Somewhere between the two falls a seemingly self-mythologizing arc, whose titles refer to a fox-haired girl, and the eponymous “Exodus in X Minor” poems. These involve psychic mediums, past lives, classical symbolism, delightful water imagery, and violence – questioning who owns violence, who is responsible for it, and who answers to the victims. Sometimes the narrative in these is strong; other times, the careful building of moments and images takes the fore. Although there’s some linguistic obstruction (one portion contains English, French, Haitian Kreyol, and Louisiana Kreyol), readers will enjoy lovely turns of phrase like “our lungs learning dirt” and the unexpected beauty of works like “esurient” and “lakeful.” Again, it’s not immediately clear whether such impediments serve a calculated purpose, but in these sections, it matters less. Even the portions that will end up as guesswork to many readers feel good in the mouth, and these poems link together nicely while working as equally fine stand-alone pieces.

 

Also of note is the marvelous way form and function relate here. Frazier-Foley references knitting woolen sweaters fairly early in the text.
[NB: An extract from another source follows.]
Properties predicted by machine learning for materials that may not exist (not calculations).

ML-r2SCAN+rVV10 predicts that CrGeS3 in #148 has an estimated band-gap energy of 1.45 eV.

While “modernist” doesn’t really fit these poems, the fact that the structure of the book takes the form of an item explicitly mentioned within the text makes it not just an act of convenient sequencing but a unifying element. Characters, places, concepts, and images weave in and out of these pieces, disappearing and reemerging to form something larger much like the warp and weft of a singular garment.

 

If ever readers feel lost in this book, they must simply refer back to this sweater and follow its cables. Listen to the clicking of needles as they bob over the fabric like a boat on the sea. These waves bring the necessary words to shore.

 

 

 

Betty Scott lives near Chicago. Her reviews have appeared on Bookslut and Books and Whatnot. Her fiction and poetry have been featured in publications such as Untoward, The Wax Paper, and Slipstream.